# Directions:
Go through the listing below from its first line and repeat each line exactly, ending at the line containing "cell volume per atom: 7.6 Å3/atom" and including it.

# Material provided:
-=-=-=-=-
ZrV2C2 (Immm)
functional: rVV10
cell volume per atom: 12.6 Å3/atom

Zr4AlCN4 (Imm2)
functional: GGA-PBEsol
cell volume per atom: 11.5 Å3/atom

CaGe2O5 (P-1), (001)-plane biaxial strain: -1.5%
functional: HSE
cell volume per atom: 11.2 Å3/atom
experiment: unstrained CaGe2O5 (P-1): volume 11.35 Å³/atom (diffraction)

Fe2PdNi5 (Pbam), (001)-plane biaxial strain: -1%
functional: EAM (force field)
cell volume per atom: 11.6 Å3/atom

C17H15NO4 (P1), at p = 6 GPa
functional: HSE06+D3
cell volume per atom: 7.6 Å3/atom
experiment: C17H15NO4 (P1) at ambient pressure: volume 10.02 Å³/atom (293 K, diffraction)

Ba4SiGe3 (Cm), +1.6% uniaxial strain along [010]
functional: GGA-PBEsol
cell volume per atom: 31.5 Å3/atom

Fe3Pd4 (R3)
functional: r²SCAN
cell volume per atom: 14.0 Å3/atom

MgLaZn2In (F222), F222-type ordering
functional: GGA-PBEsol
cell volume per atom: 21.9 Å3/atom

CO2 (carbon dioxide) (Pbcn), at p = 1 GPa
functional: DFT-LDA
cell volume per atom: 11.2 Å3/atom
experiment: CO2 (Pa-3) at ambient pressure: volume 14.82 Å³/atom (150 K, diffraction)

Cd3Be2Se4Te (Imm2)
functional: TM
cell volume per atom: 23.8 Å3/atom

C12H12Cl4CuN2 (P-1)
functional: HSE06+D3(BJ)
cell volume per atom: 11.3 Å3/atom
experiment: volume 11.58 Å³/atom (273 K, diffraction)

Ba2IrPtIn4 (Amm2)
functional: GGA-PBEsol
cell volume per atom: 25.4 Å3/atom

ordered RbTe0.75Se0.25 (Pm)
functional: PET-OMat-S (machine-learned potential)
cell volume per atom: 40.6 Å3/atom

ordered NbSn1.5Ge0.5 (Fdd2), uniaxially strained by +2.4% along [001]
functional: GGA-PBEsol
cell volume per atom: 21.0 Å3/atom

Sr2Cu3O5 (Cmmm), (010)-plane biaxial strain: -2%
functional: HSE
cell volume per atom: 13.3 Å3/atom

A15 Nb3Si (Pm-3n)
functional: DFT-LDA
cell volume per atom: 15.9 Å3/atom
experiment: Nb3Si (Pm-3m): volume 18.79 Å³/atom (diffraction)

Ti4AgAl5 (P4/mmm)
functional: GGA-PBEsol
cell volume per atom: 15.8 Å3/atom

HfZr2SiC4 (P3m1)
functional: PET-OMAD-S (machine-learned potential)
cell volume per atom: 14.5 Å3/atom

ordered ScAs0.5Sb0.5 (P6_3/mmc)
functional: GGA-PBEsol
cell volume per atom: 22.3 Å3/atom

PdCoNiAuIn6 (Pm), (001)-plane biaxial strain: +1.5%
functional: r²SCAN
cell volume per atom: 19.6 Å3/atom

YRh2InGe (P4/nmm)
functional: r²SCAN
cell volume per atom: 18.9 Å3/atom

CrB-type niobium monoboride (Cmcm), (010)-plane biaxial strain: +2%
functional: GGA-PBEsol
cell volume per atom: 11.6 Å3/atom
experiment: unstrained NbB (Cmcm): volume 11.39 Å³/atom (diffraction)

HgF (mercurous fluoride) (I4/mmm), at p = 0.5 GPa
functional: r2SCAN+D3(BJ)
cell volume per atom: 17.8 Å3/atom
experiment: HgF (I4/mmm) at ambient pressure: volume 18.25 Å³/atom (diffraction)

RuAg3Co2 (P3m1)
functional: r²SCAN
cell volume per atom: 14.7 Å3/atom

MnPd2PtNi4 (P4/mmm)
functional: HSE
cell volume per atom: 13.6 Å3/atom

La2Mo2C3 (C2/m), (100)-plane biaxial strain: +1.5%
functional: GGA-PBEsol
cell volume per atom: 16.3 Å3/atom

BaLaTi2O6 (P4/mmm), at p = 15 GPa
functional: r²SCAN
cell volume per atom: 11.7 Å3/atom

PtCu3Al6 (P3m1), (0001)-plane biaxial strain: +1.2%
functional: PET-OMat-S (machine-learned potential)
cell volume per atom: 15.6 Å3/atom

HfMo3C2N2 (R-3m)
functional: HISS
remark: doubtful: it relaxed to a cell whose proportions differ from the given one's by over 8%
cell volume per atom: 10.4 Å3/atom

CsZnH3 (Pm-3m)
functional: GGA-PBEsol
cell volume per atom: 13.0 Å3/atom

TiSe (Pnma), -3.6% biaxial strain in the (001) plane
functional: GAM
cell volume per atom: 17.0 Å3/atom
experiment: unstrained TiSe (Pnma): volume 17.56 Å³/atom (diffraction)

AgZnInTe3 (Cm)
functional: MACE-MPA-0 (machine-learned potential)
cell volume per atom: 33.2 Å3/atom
-=-=-=-=-
# Exercise output:
ZrV2C2 (Immm)
functional: rVV10
cell volume per atom: 12.6 Å3/atom

Zr4AlCN4 (Imm2)
functional: GGA-PBEsol
cell volume per atom: 11.5 Å3/atom

CaGe2O5 (P-1), (001)-plane biaxial strain: -1.5%
functional: HSE
cell volume per atom: 11.2 Å3/atom
experiment: unstrained CaGe2O5 (P-1): volume 11.35 Å³/atom (diffraction)

Fe2PdNi5 (Pbam), (001)-plane biaxial strain: -1%
functional: EAM (force field)
cell volume per atom: 11.6 Å3/atom

C17H15NO4 (P1), at p = 6 GPa
functional: HSE06+D3
cell volume per atom: 7.6 Å3/atom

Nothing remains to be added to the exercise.